What is wrong with this picture? Linear time increase vs N

Is this suppose to be an horizontal flat line?


I did a test with 10,100,1000,10000,20000 N to verify the parrallelism achieved with my kernels. Not much it seems.
The memory tranfer time is all the same because I transfer the whole array every time. The GPU time shown is the execution time of one kernel only.
Are all the threads executed at the same time up to 20,000 threads at least for a GTX 260 ?

A typical occupancy analysis :

Kernel details : Grid size: 141 x 141, Block size: 300 x 1 x 1
Register Ratio = 0.6875 ( 11264 / 16384 ) [35 registers per thread]
Shared Memory Ratio = 0.03125 ( 512 / 16384 ) [32 bytes per Block]
Active Blocks per SM = 1 : 8
Active threads per SM = 300 : 1024
Occupancy = 0.3125 ( 10 / 32 )
Achieved occupancy = 0.3125 (on 27 SMs)
Occupancy limiting factor = Registers
Warning: Grid Size (19881) is not a multiple of available SMs (27).


Perhaps you should give a little more context, otherwise it will be hard to tell you what’s wrong with your curve …


The context is clear: the kernel is suppose to calculate N times the same function.

The curve should therefore be quite flat : i.e the same computation time for 10 or 1,000 up to 20,000 calculations if all is done in parralel. Or am I completely lost ?

I did some more tests on my kernel.

As far as I can tell the threads numbers launched is equal to N , by multiplying the “cta launched” number by the number of SM (27) in my case.
What seems to be happening, with occupancy close to 1 for my cases, is that the number of branches and of divergent branches is varying linearly with N ( if N > 100000) .
Although I have many divergent branches, there is no warp serialize number given.

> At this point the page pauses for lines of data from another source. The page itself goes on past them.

Relaxed structures: Fm-3m Al(111) on Pbcn Rh2O3(001)

11 cells of Al(111) on 2 of Rh2O3(001), with [2-31] along [100]; the film is strained by +3.4% and −3.7% in the plane and +0.5% along its normal. The learned potential PET-MAD placed the film on the substrate, for up to three pairs of terminations. DFT then relaxed up to 6 Å on each side of the interface, with the rest of the substrate held and the rest of the film rigid, and the same atoms of each slab alone.

The interface (Al66O108Rh72), relaxed in r2SCAN+rVV10:
246
Lattice="0 7.2436 0 -10.3537 0 0 0 0 50.4" pbc="T T F"
O -10.059 3.903 6.876
O -4.882 3.903 6.876
O -9.825 1.119 7.535
O -4.648 1.119 7.535
O -7.264 2.558 7.496
O -2.087 2.558 7.496
Rh -6.465 4.372 7.898
Rh -1.288 4.372 7.898
Rh -9.012 6.564 8.007
Rh -3.835 6.564 8.007
Rh -6.495 0.841 8.178
Rh -1.318 0.841 8.178
Rh -9.08 2.889 8.17
Rh -3.903 2.889 8.17
O -5.769 6.177 8.612
O -0.592 6.177 8.612
O -8.323 4.759 8.705
O -3.146 4.759 8.705
O -7.989 0.088 9.402
O -2.812 0.088 9.402
O -5.462 3.621 9.417
O -0.285 3.621 9.417
O -5.727 1.097 10.184
O -0.55 1.097 10.184
O -8.327 2.533 10.161
O -3.15 2.533 10.161
Rh -9.061 4.394 10.581
Rh -3.885 4.394 10.581
Rh -6.464 6.485 10.568
Rh -1.288 6.485 10.568
Rh -9.062 0.787 10.924
Rh -3.885 0.787 10.924
Rh -6.488 2.85 10.923
Rh -1.311 2.85 10.923
O -7.215 4.718 11.354
O -2.038 4.718 11.354
O -9.799 6.152 11.353
O -4.622 6.152 11.353
O -7.502 0 12.1
O -2.325 0 12.1
O -10.1 3.622 12.104
O -4.923 3.622 12.104
O -9.805 1.097 12.831
O -4.628 1.097 12.831
O -7.216 2.525 12.831
O -2.039 2.525 12.831
Rh -6.472 4.395 13.278
Rh -1.295 4.395 13.278
Rh -9.061 6.47 13.278
Rh -3.884 6.47 13.278
Rh -6.47 0.773 13.605
Rh -1.293 0.773 13.605
Rh -9.058 2.849 13.605
Rh -3.881 2.849 13.605
O -8.314 4.718 14.052
O -3.137 4.718 14.052
O -5.726 6.147 14.052
O -0.549 6.147 14.052
O -8.027 0 14.787
O -2.85 0 14.787
O -5.439 3.622 14.787
O -0.262 3.622 14.787
O -5.726 1.097 15.521
O -0.549 1.097 15.521
O -8.314 2.525 15.521
O -3.137 2.525 15.521
Rh -9.058 4.395 15.968
Rh -3.881 4.395 15.968
Rh -6.47 6.47 15.968
Rh -1.293 6.47 15.968
Rh -9.061 0.773 16.295
Rh -3.884 0.773 16.295
Rh -6.472 2.849 16.295
Rh -1.295 2.849 16.295
O -7.216 4.718 16.742
O -2.039 4.718 16.742
O -9.805 6.147 16.742
O -4.628 6.147 16.742
O -7.503 0 17.477
O -2.327 0 17.477
O -10.092 3.622 17.477
O -4.915 3.622 17.477
O -9.805 1.097 18.211
O -4.628 1.097 18.211
O -7.216 2.525 18.211
O -2.039 2.525 18.211
Rh -6.472 4.395 18.658
Rh -1.295 4.395 18.658
Rh -9.061 6.47 18.658
Rh -3.884 6.47 18.658
Rh -6.47 0.773 18.985
Rh -1.293 0.773 18.985
Rh -9.058 2.849 18.985
Rh -3.881 2.849 18.985
O -8.314 4.718 19.432
O -3.137 4.718 19.432
O -5.726 6.147 19.432
O -0.549 6.147 19.432
O -8.027 0 20.167
O -2.85 0 20.167
O -5.439 3.622 20.167
O -0.262 3.622 20.167
O -5.726 1.097 20.901
O -0.549 1.097 20.901
O -8.314 2.525 20.901
O -3.137 2.525 20.901
Rh -9.058 4.395 21.348
Rh -3.881 4.395 21.348
Rh -6.47 6.47 21.348
Rh -1.293 6.47 21.348
Rh -9.061 0.773 21.675
Rh -3.884 0.773 21.675
Rh -6.472 2.849 21.675
Rh -1.295 2.849 21.675
O -7.216 4.718 22.122
O -2.039 4.718 22.122
O -9.805 6.147 22.122
O -4.628 6.147 22.122
O -7.503 0 22.857
O -2.327 0 22.857
O -10.092 3.622 22.857
O -4.915 3.622 22.857
O -9.805 1.097 23.591
O -4.628 1.097 23.591
O -7.216 2.525 23.591
O -2.039 2.525 23.591
Rh -6.472 4.395 24.038
Rh -1.295 4.395 24.038
Rh -9.061 6.47 24.038
Rh -3.884 6.47 24.038
Rh -6.47 0.773 24.366
Rh -1.293 0.773 24.366
Rh -9.058 2.849 24.366
Rh -3.881 2.849 24.366
O -8.314 4.718 24.812
O -3.137 4.718 24.812
O -5.726 6.147 24.812
O -0.549 6.147 24.812
O -8.024 0.017 25.535
O -5.397 3.631 25.5
O -0.274 3.61 25.569
O -2.87 7.24 25.559
O -5.71 1.136 26.289
O -0.558 1.073 26.266
O -8.321 2.515 26.28
O -3.148 2.5 26.29
Rh -9.072 4.393 26.727
Rh -3.87 4.401 26.728
Rh -6.451 6.537 26.712
Rh -1.287 6.454 26.719
Rh -6.452 2.911 26.986
Rh -9.063 0.726 27.056
Rh -3.89 0.698 27.124
Rh -1.317 2.804 27.053
O -7.157 4.792 27.354
O -9.814 6.123 27.435
O -2.032 4.678 27.518
O -4.652 6.135 27.489
O -4.914 3.661 28.216
O -2.371 7.161 28.173
O -7.518 0.081 28.309
O -10.15 3.575 28.3
O -7.205 2.865 28.825
O -9.865 0.983 28.917
O -2.119 2.458 29.009
O -4.675 0.943 29.106
Rh -6.383 4.749 29.178
Rh -1.355 4.266 29.401
Rh -9.114 6.514 29.564
Rh -8.965 2.546 29.656
Rh -1.468 0.678 29.835
Rh -6.615 1.379 29.87
Rh -4.033 2.599 29.896
Rh -3.869 6.546 29.939
O -0.607 6.047 30.213
O -3.108 4.599 30.598
O -8.487 4.682 30.581
O -0.639 3.548 31.226
O -5.989 4.523 31.251
O -6.835 7.076 31.361
Al -8.349 0.974 31.657
Al -7.433 5.486 31.846
Al -5.202 0.331 31.921
Al -0.81 1.838 31.948
Al -6.223 2.831 31.879
Al -9.279 3.704 31.932
Al -4.399 5.041 31.915
Al -10.318 6.498 31.899
Al -2.614 7.169 32.001
Al -1.858 4.533 32.139
Al -3.556 2.371 32.278
Al -6.739 1.503 34.234
Al -9.548 2.154 34.195
Al -7.679 4.133 34.197
Al -8.609 6.787 34.209
Al -1.057 0.212 34.312
Al -3.897 0.827 34.344
Al -1.971 2.844 34.337
Al -4.861 3.498 34.314
Al -0.103 4.832 34.257
Al -2.994 5.488 34.304
Al -5.773 6.113 34.305
Al -9.865 0.558 36.564
Al -2.335 1.217 36.564
Al -5.159 1.875 36.564
Al -7.982 2.534 36.564
Al -0.452 3.192 36.564
Al -3.276 3.851 36.564
Al -6.1 4.509 36.564
Al -8.924 5.168 36.564
Al -1.394 5.826 36.564
Al -4.217 6.485 36.564
Al -7.041 7.143 36.564
Al -5.472 0.339 38.872
Al -8.296 0.997 38.872
Al -0.766 1.656 38.872
Al -3.59 2.314 38.872
Al -6.414 2.973 38.872
Al -9.237 3.631 38.872
Al -1.707 4.29 38.872
Al -4.531 4.948 38.872
Al -7.355 5.607 38.872
Al -10.179 6.265 38.872
Al -2.649 6.924 38.872
Al -1.066 0.078 41.171
Al -3.89 0.736 41.171
Al -6.714 1.395 41.171
Al -9.537 2.053 41.171
Al -2.007 2.712 41.171
Al -4.831 3.37 41.171
Al -7.655 4.029 41.171
Al -0.125 4.687 41.171
Al -2.949 5.346 41.171
Al -5.772 6.004 41.171
Al -8.596 6.663 41.171
Al -9.841 0.501 43.495
Al -2.311 1.16 43.495
Al -5.135 1.819 43.495
Al -7.959 2.477 43.495
Al -0.429 3.136 43.495
Al -3.252 3.794 43.495
Al -6.076 4.453 43.495
Al -8.9 5.111 43.495
Al -1.37 5.77 43.495
Al -4.194 6.428 43.495
Al -7.017 7.087 43.495

The strained slab of Fm-3m Al(111) alone (Al66), relaxed in r2SCAN+rVV10:
66
Lattice="0 7.2436 0 -10.3537 0 0 0 0 25.6" pbc="T T F"
Al -5.507 0.533 7.053
Al -8.331 1.191 7.052
Al -0.801 1.849 7.052
Al -3.624 2.508 7.052
Al -6.448 3.166 7.053
Al -9.272 3.825 7.053
Al -1.742 4.484 7.052
Al -4.566 5.142 7.053
Al -7.39 5.801 7.053
Al -10.213 6.459 7.053
Al -2.683 7.118 7.053
Al -1.086 0.263 9.369
Al -3.91 0.921 9.369
Al -6.734 1.58 9.369
Al -9.558 2.238 9.369
Al -2.028 2.897 9.369
Al -4.851 3.555 9.369
Al -7.675 4.214 9.369
Al -0.145 4.872 9.369
Al -2.969 5.531 9.369
Al -5.793 6.189 9.369
Al -8.616 6.848 9.369
Al -9.871 0.657 11.645
Al -2.341 1.316 11.645
Al -5.165 1.974 11.645
Al -7.988 2.633 11.645
Al -0.458 3.291 11.645
Al -3.282 3.95 11.645
Al -6.106 4.608 11.645
Al -8.93 5.267 11.645
Al -1.4 5.925 11.645
Al -4.223 6.584 11.645
Al -7.047 7.242 11.645
Al -5.478 0.438 13.954
Al -8.302 1.096 13.954
Al -0.772 1.755 13.954
Al -3.596 2.413 13.954
Al -6.42 3.072 13.954
Al -9.243 3.73 13.954
Al -1.713 4.389 13.954
Al -4.537 5.047 13.954
Al -7.361 5.706 13.954
Al -10.185 6.364 13.954
Al -2.655 7.023 13.954
Al -1.072 0.177 16.252
Al -3.896 0.835 16.252
Al -6.72 1.494 16.252
Al -9.543 2.152 16.252
Al -2.014 2.811 16.252
Al -4.837 3.47 16.252
Al -7.661 4.128 16.252
Al -0.131 4.787 16.252
Al -2.955 5.445 16.252
Al -5.779 6.104 16.252
Al -8.602 6.762 16.252
Al -9.847 0.601 18.576
Al -2.317 1.259 18.576
Al -5.141 1.918 18.576
Al -7.965 2.576 18.576
Al -0.435 3.235 18.576
Al -3.259 3.893 18.576
Al -6.082 4.552 18.576
Al -8.906 5.21 18.576
Al -1.376 5.869 18.576
Al -4.2 6.527 18.576
Al -7.024 7.186 18.576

Anyone knows what divergent branches and branch predication is all about?

No? You’re totally confusing the programming model with the hardware implementation.

192 or 224 threads run in parallel during any given shader clock cycle (depending on when you

bought that GTX 260).

My GTX 260 has 216 Scalar Processor ( 27 Streaming Multirprocessor).

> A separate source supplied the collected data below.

Relaxed structures: TiNb2

Films of TiNb2 were cut with (001), (100), (110) or (101) faces. Each has the bulk's composition, and bare surfaces. Indices refer to the conventional cell of the ordered crystal (I4/mmm). On the cubic axes of the simpler crystal in which Ti and Nb aren't told apart, (001) is of the type {100}, (100) is of the type {100}, (110) is of the type {110} and (101) is of the type {310}. The in-plane lattice was held at the bulk's, and all atoms relaxed.

TiNb2 (I4/mmm), relaxed in r2SCAN+SOC:
{"group": "I4/mmm", "cell": {"a": 3.308, "c": 9.697}, "sites": [["Nb", "4e", 0, 0, 0.3282], ["Ti", "2a", 0, 0, 0]]}

The (001) surface of TiNb2 (I4/mmm), 9.6 Å film, relaxed in r2SCAN:
6
Lattice="3.3058 0 0 0 3.3058 0 0 0 21.1196" pbc="T T F"
Nb 0 0 6.67
Ti 1.653 1.653 8.115
Nb 0 0 9.709
Nb 1.653 1.653 11.411
Ti 0 0 13.004
Nb 1.653 1.653 14.449

The (001) surface of TiNb2 (I4/mmm), 9.6 Å film, relaxed in PBEsol:
6
Lattice="3.2652 0 0 0 3.2652 0 0 0 21.1196" pbc="T T F"
Nb 0 0 6.687
Ti 1.633 1.633 8.134
Nb 0 0 9.718
Nb 1.633 1.633 11.401
Ti 0 0 12.986
Nb 1.633 1.633 14.433

The (001) surface of TiNb2 (I4/mmm), 9.6 Å film, relaxed in r2SCAN+SOC:
6
Lattice="3.3083 0 0 0 3.3083 0 0 0 21.1196" pbc="T T F"
Nb 0 0 6.675
Ti 1.654 1.654 8.118
Nb 0 0 9.711
Nb 1.654 1.654 11.409
Ti 0 0 13.002
Nb 1.654 1.654 14.445

The (100) surface of TiNb2 (I4/mmm), 11.4 Å film, relaxed in r2SCAN:
21
Lattice="9.7087 0 0 0 3.3058 0 0 0 22.7951" pbc="T T F"
Nb 1.533 1.653 6.621
Ti 4.854 1.653 6.588
Nb 8.176 1.653 6.621
Nb 3.175 0 7.993
Nb 6.533 0 7.993
Ti 0 0 8.25
Ti 4.854 1.653 9.593
Nb 1.71 1.653 9.75
Nb 7.999 1.653 9.75
Ti 0 0 11.398
Nb 3.232 0 11.398
Nb 6.476 0 11.398
Nb 1.71 1.653 13.045
Nb 7.999 1.653 13.045
Ti 4.854 1.653 13.202
Ti 0 0 14.546
Nb 3.175 0 14.802
Nb 6.533 0 14.802
Nb 1.533 1.653 16.174
Ti 4.854 1.653 16.207
Nb 8.176 1.653 16.174

The (100) surface of TiNb2 (I4/mmm), 11.4 Å film, relaxed in PBEsol:
21
Lattice="9.6385 0 0 0 3.2652 0 0 0 22.7951" pbc="T T F"
Ti 4.819 1.633 6.642
Nb 1.517 1.633 6.671
Nb 8.122 1.633 6.671
Nb 3.159 0 8.046
Nb 6.479 0 8.046
Ti 0 0 8.278
Ti 4.819 1.633 9.633
Nb 1.686 1.633 9.771
Nb 7.952 1.633 9.771
Ti 0 0 11.398
Nb 3.217 0 11.398
Nb 6.422 0 11.398
Nb 1.686 1.633 13.024
Nb 7.952 1.633 13.024
Ti 4.819 1.633 13.162
Ti 0 0 14.517
Nb 3.159 0 14.749
Nb 6.479 0 14.749
Nb 1.517 1.633 16.124
Nb 8.122 1.633 16.124
Ti 4.819 1.633 16.153

The (100) surface of TiNb2 (I4/mmm), 11.4 Å film, relaxed in r2SCAN+SOC:
21
Lattice="9.6986 0 0 0 3.3083 0 0 0 22.7951" pbc="T T F"
Nb 1.534 1.654 6.62
Ti 4.849 1.654 6.584
Nb 8.165 1.654 6.62
Nb 3.173 0 7.993
Nb 6.525 0 7.993
Ti 0 0 8.248
Ti 4.849 1.654 9.593
Nb 1.708 1.654 9.749
Nb 7.991 1.654 9.749
Ti 0 0 11.398
Nb 3.233 0 11.398
Nb 6.465 0 11.398
Nb 1.708 1.654 13.046
Nb 7.991 1.654 13.046
Ti 4.849 1.654 13.202
Ti 0 0 14.547
Nb 3.173 0 14.802
Nb 6.525 0 14.802
Nb 1.534 1.654 16.175
Ti 4.849 1.654 16.211
Nb 8.165 1.654 16.175

The (110) surface of TiNb2 (I4/mmm), 11.5 Å film, relaxed in r2SCAN:
15
Lattice="4.6751 0 0 -2.3375 4.8543 0 0 0 22.2349" pbc="T T F"
Nb 0 1.742 6.518
Nb 2.338 3.112 6.518
Ti 2.338 0 6.604
Ti 0 0 8.695
Nb 2.338 1.648 8.792
Nb 0 3.207 8.792
Ti 2.338 0 11.117
Nb 0 1.643 11.117
Nb 2.338 3.211 11.117
Nb 2.338 1.648 13.443
Nb 0 3.207 13.443
Ti 0 0 13.54
Ti 2.338 0 15.631
Nb 0 1.742 15.717
Nb 2.338 3.112 15.717

The (110) surface of TiNb2 (I4/mmm), 11.5 Å film, relaxed in PBEsol:
15
Lattice="4.6177 0 0 -2.3088 4.8193 0 0 0 22.2349" pbc="T T F"
Ti 2.309 0 6.646
Nb 0 1.706 6.57
Nb 2.309 3.113 6.57
Ti 0 0 8.738
Nb 2.309 1.632 8.811
Nb 0 3.187 8.811
Ti 2.309 0 11.117
Nb 0 1.63 11.117
Nb 2.309 3.189 11.117
Nb 2.309 1.632 13.424
Nb 0 3.187 13.424
Ti 0 0 13.497
Ti 2.309 0 15.589
Nb 0 1.706 15.665
Nb 2.309 3.113 15.665

The (110) surface of TiNb2 (I4/mmm), 11.5 Å film, relaxed in r2SCAN+SOC:
15
Lattice="4.6787 0 0 -2.3393 4.8493 0 0 0 22.2349" pbc="T T F"
Nb 0 1.738 6.517
Nb 2.339 3.111 6.517
Ti 2.339 0 6.601
Ti 0 0 8.695
Nb 2.339 1.646 8.79
Nb 0 3.203 8.79
Ti 2.339 0 11.117
Nb 0 1.643 11.117
Nb 2.339 3.206 11.117
Nb 2.339 1.646 13.445
Nb 0 3.203 13.445
Ti 0 0 13.54
Ti 2.339 0 15.634
Nb 0 1.738 15.718
Nb 2.339 3.111 15.718

The (101) surface of TiNb2 (I4/mmm), 12.4 Å film, relaxed in r2SCAN:
12
Lattice="5.3878 -0.0075 0 -1.0098 3.1478 0 0 0 24.3113" pbc="T T F"
Nb 3.859 1.238 6.692
Ti 1.017 0.326 7.446
Nb 2.561 2.557 8.483
Nb -0.369 1.618 9.486
Ti 2.084 0.669 10.591
Nb 3.568 2.881 11.68
Nb 0.447 1.879 12.631
Ti 2.941 0.944 13.721
Nb 0.006 0.002 14.825
Nb 1.455 2.203 15.828
Ti 4.008 1.286 16.865
Nb 1.166 0.374 17.62

The (101) surface of TiNb2 (I4/mmm), 12.4 Å film, relaxed in PBEsol:
12
Lattice="5.3438 -0.0003 0 -0.9974 3.1091 0 0 0 24.3113" pbc="T T F"
Nb 3.786 1.215 6.748
Ti 0.97 0.311 7.486
Nb 2.504 2.518 8.54
Nb -0.386 1.591 9.519
Ti 2.045 0.656 10.617
Nb 3.528 2.846 11.672
Nb 0.46 1.862 12.639
Ti 2.941 0.943 13.694
Nb 0.028 0.009 14.792
Nb 1.485 2.191 15.771
Ti 4.016 1.288 16.826
Nb 1.2 0.385 17.563

The (101) surface of TiNb2 (I4/mmm), 12.4 Å film, relaxed in r2SCAN+SOC:
12
Lattice="5.384 -0.01 0 -1.0106 3.1502 0 0 0 24.3113" pbc="T T F"
Nb 3.856 1.237 6.689
Ti 1.016 0.326 7.445
Nb 2.557 2.557 8.482
Nb -0.371 1.618 9.486
Ti 2.081 0.668 10.591
Nb 3.563 2.88 11.679
Nb 0.447 1.881 12.633
Ti 2.94 0.943 13.721
Nb 0.008 0.002 14.825
Nb 1.454 2.204 15.829
Ti 4.005 1.285 16.866
Nb 1.165 0.374 17.622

The cta_lauched count in the profiler output corresponds to 3 SM (TPC #0).

If I multiply the cta-launched with 9 (27/3) , I get the total number of parrallel threads launched, Yes?

I found that I had included a loop in the kernel which shoud have been outside all along. Now my program is much speedier.

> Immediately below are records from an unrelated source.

Relaxed structures: P-31m BaSb2O6(11-20) on I-4 InPS4(100)

1 cell of BaSb2O6(11-20) on 1 of InPS4(100), with [0001] along [010]; the film is strained by −1.6% and −2.1% in the plane and +1.4% along its normal. The learned potential PET-MAD placed the film on the substrate, for up to three pairs of terminations. DFT then relaxed up to 6 Å on each side of the interface, with the rest of the substrate held and the rest of the film rigid, and the same atoms of each slab alone.

The interface (7 Ba, 7 In, 42 O, 7 P, 28 S and 14 Sb atoms), relaxed in r2SCAN+rVV10:
105
Lattice="5.6373 0 0 0 9.0581 0 0 0 51.84" pbc="T T F"
S 3.793 7.943 6.694
S 1.341 5.667 6.848
P 2.586 6.724 7.851
In 5.181 8.206 8.696
S 4.073 5.721 9.007
S 1.815 7.907 9.405
S 1.068 3.353 9.509
S 4.233 1.205 9.768
P 5.627 2.244 10.849
In 2.818 4.534 10.851
S 1.331 1.145 11.924
S 4.546 3.345 12.204
S 3.909 7.874 12.326
S 1.47 5.713 12.584
In 0 0 13.674
P 2.819 6.794 13.674
S 4.167 5.713 14.765
S 1.728 7.874 15.023
S 1.091 3.345 15.144
S 4.289 1.184 15.402
P 0 2.265 16.493
In 2.819 4.529 16.493
S 1.349 1.184 17.584
S 4.546 3.345 17.841
S 3.909 7.874 17.963
S 1.47 5.713 18.221
In 0 0 19.311
P 2.819 6.794 19.311
S 4.167 5.713 20.402
S 1.734 7.888 20.663
S 1.066 3.401 20.85
S 4.306 1.177 21.078
P 0.017 2.248 22.189
In 2.874 4.485 22.161
S 1.387 1.212 23.275
S 4.625 7.286 23.489
S 4.561 3.312 23.566
S 1.694 5.938 23.828
P 3.26 6.702 24.874
In 0.286 8.755 24.982
S 2.894 8.629 25.686
S 3.808 5.445 26.314
O 0.32 0.629 26.807
O 0.849 3.987 26.865
O 0.617 7.009 26.922
Ba 4.514 2.626 27.82
Sb 1.597 5.42 27.777
Sb 1.454 8.519 27.905
O 2.506 7.027 28.618
O 2.587 0.799 28.824
O 2.791 4.323 29.002
O 0.432 5.274 29.422
O 0.354 8.77 29.517
O 0.413 2.514 29.916
Sb 1.515 0.988 30.538
Sb 1.544 4.047 30.522
Ba 4.326 6.937 30.547
O 2.631 2.499 31.154
O 2.636 5.279 31.635
O 2.615 8.764 31.576
O 0.377 4.269 32.142
O 0.392 0.784 32.176
O 0.367 7.041 32.608
Ba 4.302 2.511 33.229
Sb 1.484 5.518 33.229
Sb 1.485 8.564 33.229
O 2.602 7.041 33.848
O 2.599 0.777 34.278
O 2.6 4.247 34.278
O 0.37 5.308 34.875
O 0.37 8.774 34.874
O 0.367 2.512 35.302
Sb 1.484 0.989 35.923
Sb 1.485 4.035 35.922
Ba 4.302 7.04 35.923
O 2.602 2.512 36.542
O 2.599 5.306 36.972
O 2.6 8.776 36.971
O 0.37 0.778 37.569
O 0.37 4.245 37.568
O 0.367 7.041 37.996
Ba 4.302 2.511 38.617
Sb 1.484 5.518 38.617
Sb 1.485 8.564 38.617
O 2.602 7.041 39.236
O 2.599 0.777 39.666
O 2.6 4.247 39.666
O 0.344 5.293 40.247
O 0.343 8.787 40.245
O 0.31 2.51 40.75
Sb 1.456 0.984 41.306
Sb 1.456 4.037 41.306
Ba 4.463 7.04 41.514
O 2.56 2.511 41.972
O 2.686 5.286 42.235
O 2.688 8.797 42.238
O 0.394 0.607 42.976
O 0.395 4.415 42.977
O 0.509 7.038 43.897
Sb 1.801 5.513 43.976
Sb 1.799 8.566 43.976
Ba 4.157 2.507 44.09
O 3.019 7.041 44.342
O 2.423 0.82 45.113
O 2.432 4.2 45.108

The strained slab of P-31m BaSb2O6(11-20) alone (7 Ba, 42 O and 14 Sb atoms), relaxed in r2SCAN+rVV10:
63
Lattice="5.6373 0 0 0 9.0581 0 0 0 32" pbc="T T F"
O 0.545 0.808 6.84
O 0.541 4.202 6.843
O 5.578 7.034 7.658
Ba 4.448 2.503 7.865
Sb 1.175 5.512 7.965
O 2.465 7.034 7.971
Sb 1.176 8.556 7.964
O 2.617 0.56 8.941
O 2.616 4.449 8.941
O 0.328 5.28 9.721
O 0.327 8.792 9.719
O 0.493 2.506 9.924
Ba 4.132 7.035 10.343
Sb 1.577 0.983 10.614
Sb 1.578 4.029 10.615
O 2.76 2.505 11.093
O 2.648 5.305 11.677
O 2.647 8.765 11.677
O 0.47 0.861 12.268
O 0.47 4.151 12.269
O 0.36 7.035 12.682
Ba 4.296 2.506 13.303
Sb 1.478 5.512 13.302
Sb 1.478 8.558 13.302
O 2.596 7.035 13.922
O 2.593 0.771 14.351
O 2.593 4.241 14.351
O 0.363 5.302 14.948
O 0.363 8.768 14.948
O 0.36 2.506 15.376
Sb 1.478 0.983 15.996
Sb 1.478 4.029 15.996
Ba 4.296 7.035 15.996
O 2.596 2.506 16.616
O 2.593 5.3 17.045
O 2.593 8.77 17.045
O 0.363 0.773 17.642
O 0.363 4.239 17.642
O 0.36 7.035 18.07
Ba 4.296 2.506 18.691
Sb 1.478 5.512 18.69
Sb 1.478 8.558 18.69
O 2.596 7.035 19.31
O 2.593 0.771 19.739
O 2.593 4.241 19.739
O 0.337 5.287 20.32
O 0.337 8.782 20.319
O 0.304 2.505 20.824
Sb 1.449 0.979 21.38
Sb 1.45 4.031 21.379
Ba 4.456 7.035 21.587
O 2.554 2.506 22.046
O 2.679 5.28 22.309
O 2.681 8.791 22.311
O 0.387 0.601 23.049
O 0.388 4.409 23.05
Sb 1.795 5.507 24.05
O 0.502 7.032 23.97
Sb 1.792 8.56 24.05
Ba 4.151 2.501 24.164
O 3.013 7.035 24.415
O 2.416 0.815 25.186
O 2.425 4.194 25.182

Ah, you’re right about the 216. ;)

How does your plot look like without this loop? I bet it’s still linearly increasing.

The profiler only collects stats for one TPC (TPC = cluster of SMs). There are 3 SMs per TPC in the GT200 chip ( source: http://www.geeks3d.com/20100318/tips-what-…cluster-or-tpc/ ), so that’s why you need a factor of 27/3 = 9 to get to the expected number.

I think the compiler optimized something out… Check…